EUR/AUD traded lower on Monday, to find support near the 1.6455 level, which also stopped the rate from moving lower on May 26th and 27th. Overall, the pair has been trading in a trendless manner, between that support and the resistance of 1.6900, and thus we would adopt a flat stance for now with regards to the near-term outlook.
In order to start examining whether further declines are in the works, we would like to see a decisive dip below 1.6455. This would confirm a forthcoming lower low and may encourage the bears to pull the trigger for the 1.6230 zone, marked by the inside swing high of February 18th. If that level is not able to halt the slide, then we may experience extensions towards the 1.6100 hurdle, which provided strong support between February 13th and 19th.

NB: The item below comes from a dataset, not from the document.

by a scission that wasn't searched. On Mo(110) no rate is given for the layer's loss by H₂. On SiO₂ no path was found for a loss by heat (C₄H₇O₂* + H* → nPrCOOH), but its energy is only +1.6 eV, so heat may thin the layer. On SiO₂ no rate is given for the layer's loss by H₂. By optB88-vdW, on Mo(110) it thins or decomposes. The film's own surface is like Mo(110), so in this model further doses of the inhibitor would fare on the film as they do there.", "without the inhibitor": "By r²SCAN+rVV10, on Mo(110) the precursor binds by 5.4 eV and stays, and is assumed to be taken up at every collision, which is an upper limit, as any barrier on its way in is left out. On Mo(110) its bound state already has a bond far longer than in the gas, and so is partly reacted. On SiO₂ the precursor is taken up by reacting (Mo(CO)₆ → Mo(CO)₅* + CO), at about 10^-5 s⁻¹. Its calculated uptake is at least tenfold faster on Mo(110) by all 3 methods.", "with a full layer wherever the inhibitor stays": "By r²SCAN+rVV10, on Mo(110) the precursor is taken up by reacting ([O]* + Mo(CO)₆ → [O]Mo(CO)₅* + CO, where the inhibitor's group is in square brackets), at under 10^-10 s⁻¹. On Mo(110) part of that reaction's way has no calculated top, so the rate may be too high. On SiO₂ the precursor is taken up by reacting ([C₄H₇O₂]* + Mo(CO)₆ → [C₄H₇O₂]Mo(CO)₅* + CO, where the inhibitor's group is in square brackets), at about 10^-5 s⁻¹. On SiO₂ part of that reaction's way has no calculated top, so the rate may be too high. Its calculated uptake is at least tenfold faster on SiO₂ by r²SCAN+rVV10 and rev-vdW-DF2. It's under 10^-4 s⁻¹ on both by r²SCAN+rVV10 and rev-vdW-DF2.", "with one molecule missing from each such layer": "By r²SCAN+rVV10, on Mo(110) the precursor is taken up by reacting (Mo(CO)₆ → Mo(CO)₅* + CO*), at very roughly 10^-1 s⁻¹, or at very roughly 10^4 s⁻¹ if that product, which can fall back, is used up at once. On Mo(110) the top is no saddle, so the rate is rough. On Mo(110) that reaction starts deeper than the bound state, and only a learned potential judged the way in, so the rate may be too high. On SiO₂ the precursor is taken up by reacting ([C₄H₇O₂]* + Mo(CO)₆ → [C₄H₇O₂]Mo(CO)₅* + CO, where the inhibitor's group is in square brackets), at about 10^-6 s⁻¹. On SiO₂ part of that reaction's way has no calculated top, so the rate may be too high. Its calculated uptake is at least tenfold faster on Mo(110) by r²SCAN+rVV10 and rev-vdW-DF2."}}, "run_times": {"about": "Measured hours of all the calculations that this pair draws on, most of which other records share. A card is a GPU.", "programs": ["dft", "dft", "PET-MAD-S 1.6.0", "dft-python", "simple-dftd3 1.7"], "r²SCAN+rVV10": {"core_hours": 1480.32}, "rev-vdW-DF2": {"core_hours": 266.14}, "optB88-vdW": {"core_hours": 262.52}, "HSE06-D3(BJ)": {"core_hours": 71.83, "card_hours": 0.05}, "ωB97M-V": {"core_hours": 244.42, "card_hours": 0.11}, "searches, and other runs": {"core_hours": 602.65, "card_hours": 0.3}}}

Taking a look at our short-term oscillators, the RSI and the MACD, we see that they both detect negative momentum. The RSI runs below 50, while the MACD lies below both its zero and trigger lines. That said, although the MACD points to the downside, the RSI has just turned up, suggesting that a minor rebound may be looming before the next negative leg.
That said, the move that would make us comfortable with regards to the upside is a break above 1.6900. This may signal the upside exit out of the aforementioned range and could initially pave the way towards the high of May 4th, at around 1.7195. Another break, above 1.7195, may allow the bulls to put the 1.7320 area on their radars. That zone provided resistance on April 21st.